If you're interested in this stuff, but not twenty bucks worth of interested, it'll cost you nothing to read the interview.
I'm fascinated by the increasingly evident neuroscientific conclusion that there's no such thing as a Self to be found within the human cranium. Buddhism and other like-minded philosophies are being proven right, yet also wrong.
Meaning, since we humans don't have a Self, there's no need to undergo an arduous enlightenment process aimed at understanding that we don't have one. Also, there's no need to engage in a pursuit of Self-Realization, since there's no Self to realize.

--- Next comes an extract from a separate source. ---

"note": "Its form leaves a lasting rearrangement of the film.", "r²SCAN, whole hole": -0.32, "r²SCAN, half a hole": -0.29, "LAK, whole hole": -0.38}, {"member": "cell 2, site 143, O 150 (In2GaZn)", "note": "Its form leaves a lasting rearrangement of the film.", "r²SCAN, whole hole": -0.25, "r²SCAN, half a hole": -0.39, "LAK, whole hole": -0.28}, {"member": "cell 2, site 145, O 127 (In3)", "r²SCAN, whole hole": 0.26, "r²SCAN, half a hole": 0.3, "LAK, whole hole": 0.23}, {"member": "cell 2, site 148, O 144 (InGaZn)", "note": "Its form leaves a lasting rearrangement of the film.", "r²SCAN, whole hole": -0.46, "r²SCAN, half a hole": -0.62, "LAK, whole hole": -0.56}, {"member": "cell 3, site 132, O 160 (In3)", "r²SCAN, whole hole": -0.4, "r²SCAN, half a hole": -0.49, "LAK, whole hole": -0.5}, {"member": "cell 3, site 135, O 124 (In3)", "r²SCAN, whole hole": -0.76, "r²SCAN, half a hole": -0.68, "LAK, whole hole": -0.84}, {"member": "cell 3, site 78, O 106 (InGaZn2)", "r²SCAN, whole hole": 0.31, "r²SCAN, half a hole": 0.26, "LAK, whole hole": 0.28}, {"member": "cell 3, site 82, O 80 (In2Ga)", "r²SCAN, whole hole": -0.09, "r²SCAN, half a hole": -0.26, "LAK, whole hole": -0.1}, {"member": "cell 4, site 103, O 146 (InGaZn)", "r²SCAN, whole hole": -0.5, "r²SCAN, half a hole": -0.64, "LAK, whole hole": -0.52}, {"member": "cell 4, site 139, O 113 (InGa2Zn)", "note": "Its form leaves a lasting rearrangement of the film.", "r²SCAN, whole hole": 0.51, "r²SCAN, half a hole": 0.52, "LAK, whole hole": 0.5}, {"member": "cell 4, site 155, O 124 (In3Zn)", "r²SCAN, whole hole": 0.62, "r²SCAN, half a hole": 0.64, "LAK, whole hole": 0.58}, {"member": "cell 4, site 73, O 87 (In2Zn)", "note": "Its form leaves a lasting rearrangement of the film.", "r²SCAN, whole hole": 0.06, "r²SCAN, half a hole": 0.03, "LAK, whole hole": -0.04}], "agreement": {"margin": 0.1, "all methods": {"on_each_member's_sign": {"agree": 13, "disagree": 0, "too_close_to_tell": 3}, "on_each_pair's_order": {"agree": 99, "disagree": 0, "too_close_to_tell": 21}}, "r²SCAN, half a hole against r²SCAN, whole hole": {"on_each_member's_sign": {"agree": 14, "disagree": 0, "too_close_to_tell": 2}, "on_each_pair's_order": {"agree": 102, "disagree": 0, "too_close_to_tell": 18}, "mean_difference": -0.0325, "mean_absolute_difference_as_percent_of_the_mean_size": 20.5, "mean_absolute_difference_in_changes_between_members_as_percent_of_their_mean_size": 20.5}, "LAK, whole hole against r²SCAN, whole hole": {"on_each_member's_sign": {"agree": 13, "disagree": 0, "too_close_to_tell": 3}, "on_each_pair's_order": {"agree": 105, "disagree": 0, "too_close_to_tell": 15}, "mean_difference": -0.0488, "mean_absolute_difference_as_percent_of_the_mean_size": 14.0, "mean_absolute_difference_in_changes_between_members_as_percent_of_their_mean_size": 7.9}}}, {"quantity": "the change from the perfect film in the mean energy of the most changed O within 4 Å at charge +2, in eV", "methods_and_checks": ["Plane-wave PAW DFT in VASP 6.6.1, with the potentials In_d, Ga_d_GW, Zn, O and H, at 450 eV, in a periodic amorphous cell of about 72 metal atoms, made self-consistent at the one k-point (¼, ¼, ¼). Each run begins with a rough one in PBEsol, which in a charged cell gives a BRMIX warning, as it starts from neutral atoms. Every run is a single point at a structure that r²SCAN relaxed in our DFT code, in a cell that a learned potential had quenched. A defect's structure is a minimum from a search about one site. It needn't be the lowest there, nor its charge the stable one. The cell has one defect for about 100 O, and a uniform background cancels any charge. Its O are matched to the perfect film's by the least movement, which also names any vacant site, and a distance from the defect is from the nearest of that site and its H. The O K edge is the absorption of X-rays by one O's 1s electron, in the dipole approximation, as the mean of three polarisations. The cell is made self-consistent, without spin, with a whole 1s electron or half of one taken from that O and from the cell, in the meta-GGA r²SCAN or LAK. With that density held, the empty levels are found at four special k-points. A line's energy is its level, plus the cost in total energy of the whole hole in the same functional, plus one constant for each method, which puts crystalline ZnO's highest peak at 537.6 eV, the median of seven published spectra, which span 1.1 eV. Lines are Gaussians, 1 eV wide at half height, and there are no vibrations or excitations of a second electron. Everything is for 528 to 548 eV. The edge is where the cross-section first reaches 0.25 Mb, the mean energy is weighted by it, and a peak is a maximum that stands out by 3% of the highest. An initial-state shift is the depth of r²SCAN's 1s level with no hole, less the mean in the perfect cell. For that, the levels of the half of the atoms that lie furthest from the defect are aligned with the perfect cell's. The O is the hydroxyl's, or at a vacancy the one within 4 Å whose level the vacancy changes most, up or down. It's compared with the O at the same site of the perfect film. A film's spectrum would be the mean over all its O. In, Ga and Zn count as bonded to O within 2.65, 2.35 and 2.5 Å, and to H within 2.45, 2.2 and 2.25, and H to O within 1.3. At three sites in r²SCAN with a whole hole, a 3×3×3 mesh in place of the four k-points changed the cross-section by 1% on average, and moved the edge and peaks by at most 0.1 eV, though a faint peak can come or go. No larger cell was tried, and no second code has repeated a spectrum. Six measured peaks of crystalline β-Ga₂O₃, In₂O₃ and Mg(OH)₂ were compared with our nearest ones. On the scale that we had fixed beforehand, from the highest peaks of ZnO and MgO, r²SCAN's with a whole hole were 1.0 eV off on average, or 30% of the peaks' spacing, which misses our bar of 15%. That matched different peaks of MgO, so after seeing the spectra we set the scale here on ZnO alone. On it the miss is 0.5 eV (15%) with a whole hole in either functional, which is no fresh test. Half a hole does as well on the oxides, but gives no separate first peak in the hydroxide. The heights weren't checked, and we found no measured spectrum of a film like these or of a defect."], "members": [{"member": "cell 1, site 101, O 93 (In2Zn)", "r²SCAN, whole hole": 0.06, "r²SCAN, half a hole": -0.05, "LAK, whole hole": 0.06}, {"member": "cell 1, site 120, O 107 (InZn3)", "r²SCAN, whole hole": -0.08, "r²SCAN, half a hole": -0.05, "LAK, whole hole": -0.09}, {"member": "cell 1, site 154, O 96 (In2Ga)", "r²SCAN, whole hole": -0.29, "r²SCAN, half a hole": -0.39, "LAK, whole hole": -0.28}, {"member": "cell 1, site 99, O 164 (In2Zn2)", "r²SCAN, whole hole": -0.13, "r²SCAN, half a hole": -0.16, "LAK, whole hole": -0.15}, {"member": "cell 2, site 140, O 87 (In2GaZn)", "note": "Its form leaves a lasting rearrangement of the film.", "r²SCAN, whole hole": -0.06, "r²SCAN, half a hole": -0.17, "LAK, whole hole": -0.07}, {"member": "cell 2, site 143, O 150 (In2GaZn)", "note": "Its form leaves a lasting rearrangement of the film.", "r²SCAN, whole hole": 0.05, "r²SCAN, half a hole": -0.01, "LAK, whole hole": 0.07}, {"member": "cell 2, site 145, O 127 (In3)", "r²SCAN, whole hole": 0.02, "r²SCAN, half a hole": 0.0, "LAK, whole hole": -0.01}, {"member": "cell 2, site 148, O 144 (InGaZn)", "note": "Its form leaves a lasting rearrangement of the film.", "r²SCAN, whole hole": 0.15, "r²SCAN, half a hole": 0.18, "LAK, whole hole": 0.12}, {"member": "cell 3, site 132, O 160 (In3)", "r²SCAN, whole hole": 0.05, "r²SCAN, half a hole": -0.02, "LAK, whole hole": 0.04}, {"member": "cell 3, site 135, O 124 (In3)", "r²SCAN, whole hole": 0.12, "r²SCAN, half a hole": -0.05, "LAK, whole hole": 0.05}, {"member": "cell 3, site 78, O 106 (InGaZn2)", "r²SCAN, whole hole": 0.02, "r²SCAN, half a hole": 0.02, "LAK, whole hole": 0.01}, {"member": "cell 3, site 82, O 80 (In2Ga)", "r²SCAN, whole hole": -0.16, "r²SCAN, half a hole": -0.26, "LAK, whole hole": -0.19}, {"member": "cell 4, site 103, O 146 (InGaZn)", "r²SCAN, whole hole": -0.28, "r²SCAN, half a hole": -0.3, "LAK, whole hole": -0.28}, {"member": "cell 4, site 139, O 113 (InGa2Zn)", "note": "Its form leaves a lasting rearrangement of the film.", "r²SCAN, whole hole": 0.34, "r²SCAN, half a hole": 0.43, "LAK, whole hole": 0.35}, {"member": "cell 4, site 155, O 124 (In3Zn)", "r²SCAN, whole hole": -0.3, "r²SCAN, half a hole": -0.3, "LAK, whole hole": -0.29}, {"member": "cell 4, site 73, O 87 (In2Zn)", "note": "Its form leaves a lasting rearrangement of the film.", "r²SCAN, whole hole": 0.25, "r²SCAN, half a hole": 0.15, "LAK, whole hole": 0.21}], "agreement": {"margin": 0.1, "all methods": {"on_each_member's_sign": {"agree": 8, "disagree": 0, "too_close_to_tell": 8}, "on_each_pair's_order": {"agree": 79, "disagree": 0, "too_close_to_tell": 41}}, "r²SCAN, half a hole against r²SCAN, whole hole": {"on_each_member's_sign": {"agree": 8, "disagree": 0, "too_close_to_tell": 8}, "on_each_pair's_order": {"agree": 80, "disagree": 0, "too_close_to_tell": 40}, "mean_difference": -0.0463, "mean_absolute_difference_as_percent_of_the_mean_size": 44.1, "mean_absolute_difference_in_changes_between_members_as_percent_of_their_mean_size": 36.1}, "LAK, whole hole against r²SCAN, whole hole": {"on_each_member's_sign": {"agree": 8, "disagree": 0, "too_close_to_tell": 8}, "on_each_pair's_order": {"agree": 83, "disagree": 0, "too_close_to_tell": 37}, "mean_difference": -0.0131, "mean_absolute_difference_as_percent_of_the_mean_size": 13.1, "mean_absolute_difference_in_changes_between_members_as_percent_of_their_mean_size": 11.9}}}]}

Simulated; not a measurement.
{"formula": "In7GaP8", "space_group": "F-43m", "property": "relaxed structure and formation energy", "method": {"name": "r²SCAN+rVV10", "program": "dft", "known_error": "On compounds with a large volume per atom in our tests, it missed measured formation enthalpies by 0.06 eV per atom and volumes by 1.7% on average. Its competing phases and elements may have used one too. Put on one zero, their energies agreed within 0.13 meV per atom in nine of ten, but about one magnetic run in fifty ended in another state."}, "notes": ["A learned potential took the relaxation's first steps, and DFT finished it. No distortion of lower symmetry was looked for, except any that an order of spins or orbitals brings, so the crystal may be unstable against one.", "The hull is built from a list of measured and predicted phases of these elements, in the same method. Most of those were relaxed by a learned potential and then loosely by DFT, which in a few left the potential's cell as it was.", "A label such as In1 counts that element's sites, in the structure's order.", "The formation energy is relative to fcc In, α-Ga and black P (measured enthalpies usually start from red P or else from white P, which lies higher).", "Our list of phases has no other structure of this formula, so none was compared."], "caution": "Some of these results are doubtful; see the notes after them.", "values": {"formation_energy_eV_per_atom": -0.359, "energy_above_hull_meV_per_atom": 14, "cohesive_energy_eV_per_atom": 3.48, "band_gap_eV": 1.02, "density_g_per_cm3": 4.7, "volume_Å3_per_atom": 24.78, "magnetic_order": "none", "dimensions_of_bonding": 3, "is_polar": false, "nearest_neighbours_Å": {"Ga–P": 2.41, "In–P": 2.52}, "neighbours": {"In1": "4 P at 2.52 Å [InP₄ tetrahedron]", "In2": "4 P (2 at 2.53 and 2 at 2.56 Å) [InP₄ tetrahedron]", "Ga": "4 P at 2.41 Å [GaP₄ tetrahedron]", "P1": "1 Ga at 2.41 Å and 3 In at 2.56 Å", "P2": "4 In (1 at 2.52 and 3 at 2.53 Å)"}, "lowest_mixture_of_other_formulas": [{"formula": "InP", "space_group": "F-43m", "share_of_atoms": 0.875, "formation_energy_eV_per_atom": -0.353, "structure_is_from": "the Materials Project"}, {"formula": "GaP", "space_group": "F-43m", "share_of_atoms": 0.125, "formation_energy_eV_per_atom": -0.515, "structure_is_from": "the Materials Project"}], "energy_above_that_mixture_meV_per_atom": 14}, "structure": {"cell": {"a": 11.661}, "sites": [["In", "4a", 0, 0, 0], ["In", "24g", 0.0004, 0.25, 0.25], ["Ga", "4b", 0.5, 0.5, 0.5], ["P", "16e", 0.3804, 0.3804, 0.3804], ["P", "16e", 0.875, 0.875, 0.875]], "relaxed_in": "r²SCAN+rVV10", "before_relaxation": {"source": "an ordered model of a disordered alloy, made by putting other elements into a structure from the Materials Project or the Crystallography Open Database and relaxing it with the learned potential PET-OMat", "space_group": "F-43m", "cell": {"a": 11.806}, "sites": [["In", "4a", 0, 0, 0], ["In", "24g", 0.0003, 0.25, 0.25], ["Ga", "4b", 0.5, 0.5, 0.5], ["P", "16e", 0.3802, 0.3802, 0.3802], ["P", "16e", 0.875, 0.875, 0.875]]}}, "notes_on_the_results": {"notes": ["Through its 4 P, In1 shares corners with 12 In (In–P–In 109°). Through its 4 P, In2 shares corners with 10 In (In–P–In 107 to 110°) and 2 Ga. Through its 4 P, Ga shares corners with 12 In.", "No moments survive from a start with parallel spins.", "Whether the band gap is direct is left open, since the calculated cell is nearly 8 copies of a smaller one, whose bands it folds together.", "At its size, the gap in r²SCAN+rVV10 is typically 20 to 40% too narrow, by our tests, and can be under half the real one."]}, "run_times": {"relaxation_and_ground_state": ["The learned potential PET-MAD, first guess at the structure, which DFT may not use (16 atoms): 14 s on 4 vCPUs (AMD EPYC).", "r²SCAN+rVV10 single point, 2 runs (16 atoms): 14 s (3×3×3 k-mesh, spin-polarised) and 15 s (5×5×5 k-mesh) on 4 vCPUs (AMD EPYC).", "r²SCAN+rVV10 relaxation (16 atoms, 4×4×4 k-mesh, 4 steps): 9 s on 16 vCPUs (AMD EPYC).", "r²SCAN+rVV10 single point with band energies (16 atoms, 3×3×3 k-mesh, bands at 22 k-points): 6 s on 16 vCPUs (AMD EPYC).", "r²SCAN+rVV10 single point with band energies (16 atoms, 3×3×3 k-mesh, bands at 2 k-points): 10 s on 4 vCPUs (AMD EPYC).", "Together these used 7.5 vCPU-minutes."]}}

Here's some excerpts from the interview:
In what sense is the self an illusion?
For me, an illusion is a subjective experience that is not what it seems. Illusions are experiences in the mind, but they are not out there in nature. Rather, they are events generated by the brain. Most of us have an experience of a self. I certainly have one, and I do not doubt that others do as well – an autonomous individual with a coherent identity and sense of free will. But that experience is an illusion – it does not exist independently of the person having the experience, and it is certainly not what it seems. That’s not to say that the illusion is pointless. Experiencing a self illusion may have tangible functional benefits in the way we think and act, but that does not mean that it exists as an entity.
...Answering the question of who is experiencing the illusion or interpreting the story is much more problematic. This is partly a conceptual problem and partly a problem of dualism. It is almost impossible to discuss the self without a referent in the same way that is difficult to think about a play without any players. Second, as the philosopher Gilbert Ryle pointed out, in searching for the self, one cannot simultaneously be the hunter and the hunted, and I think that is a dualistic problem if we think we can objectively examine our own minds independently, because our mind and self are both generated by the brain. So while the self illusion suggests an illogical tautology, I think this is only a superficial problem.